| Autor: |
Bortolato T; Department of Chemical Sciences, University of Padova, Via Marzolo 1, 35131, Padova, Italy., Simionato G; Department of Chemical Sciences, University of Padova, Via Marzolo 1, 35131, Padova, Italy., Vayer M; Institut de Science et d'Ingénierie Supramoléculaires (ISIS), CNRS UMR 7006, Université de Strasbourg, 8 allée Gaspard Monge, 67000Strasbourg, France., Rosso C; Department of Chemical Sciences, University of Padova, Via Marzolo 1, 35131, Padova, Italy., Paoloni L; Dipartimento di Fisica e Astronomia G. Galilei, University of Padova, Via Marzolo 8, 35131, Padova, Italy., Benetti EM; Department of Chemical Sciences, University of Padova, Via Marzolo 1, 35131, Padova, Italy., Sartorel A; Department of Chemical Sciences, University of Padova, Via Marzolo 1, 35131, Padova, Italy., Lebœuf D; Institut de Science et d'Ingénierie Supramoléculaires (ISIS), CNRS UMR 7006, Université de Strasbourg, 8 allée Gaspard Monge, 67000Strasbourg, France., Dell'Amico L; Department of Chemical Sciences, University of Padova, Via Marzolo 1, 35131, Padova, Italy. |
| Abstrakt: |
Photocatalysis has become a prominent tool in the arsenal of organic chemists to develop and (re)imagine transformations.

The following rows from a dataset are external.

Task: estimate the DFT (PBEsol) result for strontium carbonate (SrCO3) (R3m, no. 160).
Answer: mean atomic volume 12.7 Å^3/atom
When SrCO3 (Pnma) is measured, the volume is 12.76 Å³/atom (diffraction).

Task: estimate the hybrid DFT (HSE06) result for ordered Zr0.5Ti0.5 (P-3m1, no. 164) (4 + 4 superlattice).
Answer: average DOS within approximately ±0.4 eV of the Fermi level 0.776 states/eV per atom

Task: estimate the hybrid DFT (HSE06) result for WHf2S2Se4 (C2).
Answer: average DOS within approximately ±0.2 eV of the Fermi level 0.510 states/eV per atom

Q: What does DFT (r2SCAN) give for the bismuth aluminum fluoride BiAlF6 (R-3, no. 148) (at 4 GPa) (remark: without LO-TO splitting)?
A: The highest phonon wavenumber at q = 0 (without LO–TO splitting) is 599 cm⁻¹.

Task: estimate the N12 result for chalcopyrite cadmium tin arsenide (remark: without LO-TO splitting).
Answer: highest phonon wavenumber at q = 0 (without LO–TO splitting) 223 cm⁻¹

Task: estimate the r2SCAN+D4 result for Ca2SF2 (P-3m1, no. 164) (+3% shear strain between [0001] and [1-100]).
Answer: ΔE vs. the undeformed cell 2.503 meV per atom and shearing stress (τ) 1.553 GPa

Q: What does DFT (r2SCAN) give for iron(III) tantalate (FeTaO4) (I-4m2, no. 119) (-3.6% biaxial strain in the (001) plane)?
A: The Γ-point frequency of the computational cell's topmost phonon branch is 1021 cm⁻¹, the ΔE vs. the undeformed cell is 31.96 meV per atom and the average in-plane stress (tensile positive) is -11.32 GPa.

Task: estimate the DFT (r2SCAN) result for Ag2ZnIn2Se4S (Cm, no. 8).
Answer: directionally averaged hole effective mass (harmonic mean) 0.237 m0, isotropic shear modulus μ (Hill approximation) 16.57 GPa, polycrystalline Young's modulus (Hill) 45.12 GPa, ν_H 0.361 and longitudinal wave speed c_L in a polycrystal 3.744 km s⁻¹

Task: estimate the DFT (LDA) result for the tungsten hafnium titanium oxide WHfTiO6 (P312, no. 149).
Answer: ΔH_f -3.06 eV atom⁻¹

Q: What does DFT (PBEsol) give for the hafnium tungsten niobium silicide HfW2NbSi4 (Pm, no. 6)?
A: The average DOS within approximately ±0.2 eV of the Fermi level is 0.424 states/eV per atom, the isotropic shear modulus μ (Hill approximation) is 109.5 GPa, the polycrystalline Young's modulus (Hill) is 278.9 GPa, the ν_H is 0.273, the longitudinal wave speed c_L in a polycrystal is 5.803 km s⁻¹ and the speed of sound (shear waves, polycrystal) is 3.243 km s⁻¹.

Q: What does BEEF-vdW give for LiSbTe2 (P4mm, no. 99)?
A: The ΔH_f is -0.42 eV atom⁻¹.

Task: estimate the HSE12 result for InGa2P2As (I-4m2, no. 119) (at 2 GPa).
Answer: calculated smallest direct gap 2.033 eV

Q: What does hybrid DFT (HSE06) give for intermetallic NbVW (I4mm, no. 107)?
A: The calculated electronic band gap is 0.00 eV.

Task: estimate the DFT (r2SCAN) result for TaWSi2As2 (P4mm).
Answer: mass density 10.05 g/cm³, mean nearest-neighbor separation 2.588 Å, unit cell dimension a 3.493 Å, c 7.727 Å and mean bond length between the W site and its 9 nearest neighbours 2.650 Å

Q: What does hybrid DFT (HSE06) give for intermetallic SrYAlGa3 (R3m, no. 160)?
A: The average DOS within approximately ±0.4 eV of the Fermi level is 0.404 states/eV per atom, the isotropic shear modulus μ (Hill approximation) is 42.29 GPa, the polycrystalline Young's modulus (Hill) is 103.3 GPa, the Γ-point frequency of the computational cell's topmost phonon branch is 276.8 cm⁻¹, the mixing energy relative to SrYAl4 and SrYGa4 in the F-43m structure is -9.304 meV per atom and the ν_H is 0.222.

Task: estimate the DFT (PBEsol) result for Li3As (Pm-3n) (remark: doubtful).
Answer: mean clamped-ion dielectric constant 9.620 and n_avg (long-wavelength limit, mean over directions) 3.102
Experimentally, Li3As (P63/mmc) has a refractive index of 2.28 (at 589 nm).

Q: What does DFT (PBEsol) give for intermetallic Mg6La4CuAg (Fmm2, no. 42)?
A: The mean atomic volume is 25.4 Å^3/atom.

Task: estimate the B1WC result for Ba3In2O5Se (P4/mmm, no. 123).
Answer: calculated smallest direct gap 1.351 eV

Task: estimate the DFT (r2SCAN) result for the potassium rubidium beryllium phosphide K3RbBeP2 (R3m, no. 160).
Answer: mass density 1.957 g/cm³, mean nearest-neighbor separation 2.745 Å, unit cell dimension a 5.663 Å, c 25.09 Å, mean Rb–neighbor distance (4 nearest neighbors) 3.411 Å and mean K–neighbor distance (4 nearest neighbors) 3.404 Å

Task: estimate the DFT (PBEsol) result for antiperovskite Ti3AlC.
Answer: average DOS within approximately ±0.2 eV of the Fermi level 0.580 states/eV per atom, isotropic shear modulus μ (Hill approximation) 109.2 GPa, polycrystalline Young's modulus (Hill) 268.0 GPa, elastic constant C11 348.5 GPa, elastic constant C12 71.20 GPa and elastic constant C44 93.01 GPa
Experimentally, it has a shear modulus of 83.4 GPa (powder) and a Young's modulus of 208.9 GPa (powder).

Task: estimate the BLYP result for IrPdO4 (Cmmm) (+0.75% biaxial strain in the (001) plane).
Answer: net spin moment 0.02 Bohr magnetons per atom

Q: What does DFT (PBEsol) give for ordered In0.8Al0.2As (Imm2, no. 44)?
A: The isotropic shear modulus μ (Hill approximation) is 28.74 GPa, the polycrystalline Young's modulus (Hill) is 74.08 GPa, the ν_H is 0.289, the theoretical Vickers hardness (H_v, empirical model) is 4.340 GPa, the longitudinal wave speed c_L in a polycrystal is 4.275 km s⁻¹ and the speed of sound (shear waves, polycrystal) is 2.330 km s⁻¹.

Q: What does DFT (PBEsol) give for the strontium indium silver selenide SrInAgSe3 (Cmcm, no. 63)?
A: The mean atomic volume is 24.0 Å^3/atom.

Q: What does PET-OMat-S (machine-learned potential) give for β-NaS (P63/mmc) (+1% biaxial strain in the (0001) plane)?
A: The directionally averaged lattice thermal conductivity κ_L at 300 K is 1.143 W/mK, the in-plane (⊥ c) lattice thermal conductivity at 300 K is 1.305 W/mK, the lattice thermal conductivity κ_L along c at 300 K is 0.819 W/mK and the isotopically pure lattice thermal conductivity κ_pure at 300 K, averaged over x, y and z is 1.143 W/mK.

First-principles data

| crystal | symmetry | system | theory | remark | result |
|---|---|---|---|---|---|
| Na2ZnSnS4 (sodium zinc tin sulfide) | I-42m, no. 121 | - | r2SCANh | - | reflectance at 589 nm 14.00 %; refractive index at 589 nm 2.196; extinction coefficient at 589 nm 0.000; refractive index at 193 nm 2.439; extinction coefficient at 193 nm 1.286 |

However, only a handful of versatile organic photocatalysts (PCs) are available, hampering the discovery of new reactivities. Here, we report the design and complete physicochemical characterization of 9-aryl dihydroacridines (9ADA) and 12-aryl dihydrobenzoacridines (12ADBA) as strong reducing organic PCs. Punctual structural variations modulate their molecular orbital distributions and unlock locally or charge-transfer (CT) excited states. The PCs presenting a locally excited state showed better performances in photoredox defunctionalization processes (yields up to 92%), whereas the PCs featuring a CT excited state produced promising results in atom transfer radical polymerization under visible light (up to 1.21 Đ , and 98% I*). Unlike all the PC classes reported so far, 9ADA and 12ADBA feature a free NH group that enables a catalytic multisite proton-coupled electron transfer (MS-PCET) mechanism. This manifold allows the reduction of redox-inert substrates including aryl, alkyl halides, azides, phosphate and ammonium salts ( E red up to -2.83 vs SCE) under single-photon excitation. We anticipate that these new PCs will open new mechanistic manifolds in the field of photocatalysis by allowing access to previously inaccessible radical intermediates under one-photon excitation. |